Saturday 1 February 2020

MARY BEARD'S SHOCK OF THE NUDE + INSIDE NO. 9 + DOCTOR WHO


This article was originally published in The Courier on 1st February 2020.

NEXT WEEK’S TV

MARY BEARD’S SHOCK OF THE NUDE
Monday, BBC Two, 9pm


The history of Western art is crammed with naked bodies. Mary Beard casts her shrewd expert eye over this orgiastic obsession in a probing, irreverent and informative two-part series, wherein she grapples with “the problems, the anxieties and the scandals surrounding the image of the naked body ever since the Ancient Greeks.” The art establishment has always tried to defend itself from accusations of objectifying women, but Beard sees right through such mendacity, hypocrisy and gross oversimplification. She analyses problematic expressions of the erotic male gaze – many of them considered masterpieces – and looks at how female artists have responded to this fig-leafed tradition. She also traces the unusual history of idealised naked men in art.

INSIDE NO. 9
Monday, BBC Two, 10pm


All good people agree that Steve Pemberton and Reece Shearsmith’s darkly comic anthology series is one of the best and most consistently inventive television shows of recent years. Series 5 kicks off in a football referee’s changing room before, during and after a fraught match. David Morrissey plays a consummately professional ref on the verge of retirement, with Pemberton, Shearsmith and Ralf Little as his temperamentally mismatched linesmen. Although it’s not one of the strongest episodes – it feels quite slight by Pemberton and Shearsmith’s usual standards – it still displays their impressive ability to weave comedy, drama and rounded characters into a single 30 minute narrative. They’re masters of the form, Rod Serling by way of Victoria Wood and Alan Bennett.
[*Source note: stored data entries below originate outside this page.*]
Computed values

* α-cristobalite SiO2(101) with 4.9 single silanols per nm², etch step (*CH2)SiF2(CH3) + HF(g) → *CH3 + SiF3(CH3)(g) (HF breaking the last Si-C back bond), 1.63 nm² cell: transition-state theory on rev-vdW-DF2//r²SCAN+rVV10 (remark: r2SCAN+rVV10 missed its lab check on barriers) common logarithm of the rate in s⁻¹ per empty site for crossing the barrier from the gas at 1 Torr and 25 °C -17.3, common logarithm of the rate in s⁻¹ per empty site for crossing the barrier from the gas at 1 Torr and 250 °C -8.7, common logarithm of the rate in s⁻¹ per empty site for crossing the barrier from the gas at 1 Torr and 600 °C -4.1, log₁₀[k(25 °C)/s⁻¹] for reaction from the adsorbed complex -16.2, log₁₀[k(250 °C)/s⁻¹] for reaction from the adsorbed complex -3.9, log₁₀[k(600 °C)/s⁻¹] for reaction from the adsorbed complex 2.7
* otherwise Br-covered Si(001)-2×1, reaction SiHCl3(g) → SiHCl2* + Cl* (dissociative adsorption) at the two atoms of one dimer (bare Si and bare Si), 2.36 nm² cell: transition-state theory on RPBE//r²SCAN+rVV10 (remark: r2SCAN+rVV10 missed its lab check on barriers) lg(r/s⁻¹) per free surface site, gas → TS, 1 Torr, 400 °C -5.4, lg(r/s⁻¹) per free surface site, gas → TS, 1 Torr, 600 °C -3.9, lg(r/s⁻¹) per free surface site, gas → TS, 1 Torr, 800 °C -2.9, lg(r/s⁻¹) per free surface site, gas → TS, 1 Torr, 1000 °C -2.2
* (100)-oriented Si0.5Ge0.5 with a 2×1 surface whose dimer atoms each carry one H, etch step (*Ge)(*GeH)(*Si)SiH + HCl(g) → (*GeH)(*Si)SiHCl + *GeH (HCl breaking the Si-Ge back bond), at the Si that starts bonded to H at 1.49, Si at 2.36, Ge at 2.40 and Ge at 2.45 Å, whose 2.40 Å bond breaks, 1.22 nm² cell: transition-state theory on rev-vdW-DF2//r²SCAN+rVV10 (remark: r2SCAN+rVV10 missed its lab check on barriers; a lower path may exist; one random arrangement of the alloy) common logarithm of the rate in s⁻¹ per empty site for crossing the barrier from the gas at 1 Torr and 25 °C -14.2, common logarithm of the rate in s⁻¹ per empty site for crossing the barrier from the gas at 1 Torr and 250 °C -6.8, common logarithm of the rate in s⁻¹ per empty site for crossing the barrier from the gas at 1 Torr and 600 °C -2.7, log₁₀[k(25 °C)/s⁻¹] for reaction from the adsorbed complex -8.1, log₁₀[k(250 °C)/s⁻¹] for reaction from the adsorbed complex 0.5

First-principles data

r2SCAN gives Al2 Ir3 Pr1 [No. 191] (remark: 4f moments left out) a magnetic moment of 0.00 Bohr magnetons per atom.
r2SCAN with the coupling to phonons gives Dy1 Rh1 Si1 [No. 62] a linear specific heat coefficient γel (r2SCAN, incl. any SOC correction) of 4.29 mJ/(mol K²).
r2SCAN gives orthorhombic BaCl2 (001) a γ_surf of 0.31 J/m^2.
r2SCAN predicts that Al1 O8 Rb1 Ti3 [No. 8] has an E_form of -3.19 eV/atom.
r2SCAN+rVV10 predicts that Bi2 Pb2 Se1 Te4 [No. 164] has a phonon mean-free-path at a normalised accumulated thermal conductivity of 0.5 at 300 K (Peierls–Boltzmann equation, r²SCAN) of 18.4 nm, a Tr(κL)/3 of the isotopically pure material at 300 K (BTE, r2SCAN functional) of 0.97 W m-1 K-1, a four-phonon scattering fraction for heat-carrying modes at 300 K from the Boltzmann transport equation with r2SCAN of 10.0 % and a r2SCAN Boltzmann-transport lattice thermal conductivity κl along the best-conducting direction at 300 K of 1.17 W m-1 K-1.
TASK predicts that Be1 N4 Si2 Zn1 [No. 7] has a calculated direct–fundamental bandgap difference (TASK) of 0.06 eV.
PBEsol gives La3Bi2Se [P-3m1] a cell volume per atom of 32.5 Å^3/atom.
r2SCAN gives MnFe3 [Pm-3m] a modulus of elasticity in shear of 86 GPa and a Young's modulus of 219 GPa.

UNIVERSAL CREDIT: INSIDE THE WELFARE STATE
Tuesday, BBC Two, 9pm


Universal Credit is the biggest and most controversial (i.e. catastrophic) overhaul of the welfare state in a generation. The government insists that it was supposed to simplify the benefits system and encourage the unemployed back into work, but instead it has caused chaos and suffering for the millions of people who rely on it to survive. It has driven claimants further into poverty. People are dying as a result. This sobering series gains access to the much-maligned Department of Work and Pensions. We also meet sympathetic jobcentre employees and claimants, including a desperate middle-aged man who’s recently been made homeless, and a single mother of two who struggles with depression and anxiety caused by her dire situation.

BARRYMORE: THE BODY IN THE POOL
Thursday, Channel 4, 9pm


In March 2001, Stuart Lubbock died at a drug-fuelled party held at Michael Barrymore’s home. To this day the case remains unsolved. This research-heavy, 90-minute documentary attempts to examine the full, murky story. Preview copies weren’t available at the time of writing – possibly for sensitive legal reasons – but it sounds potentially fascinating. The Lubbock case is rife with unanswered questions, as no one has ever spoken openly about what happened that night. We do know that Barrymore denies any involvement and that his once successful career has, for obvious reasons, never recovered. The film features contributions from members of the Lubbock family, as well as eyewitnesses, detectives and forensic pathologists. Barrymore himself appears only in archive footage.

LAST WEEK’S TV

DOCTOR WHO
Sunday 26th January, BBC One


Fair play to Chris Chibnall, he managed to keep the grin-inducing return of good old Captain Jack (the effervescent John Barrowman, having a ball as usual) under wraps; a welcome rarity in this spoilerific age. Also, in another fine twist, this enjoyably berserk episode introduced the first person of colour (Jo Martin, pictured) to play the Doctor. Or did it? I don’t trust Chibnall to satisfactorily conclude his intriguing story arc, but I’ll gladly eat humble P if I'm wrong.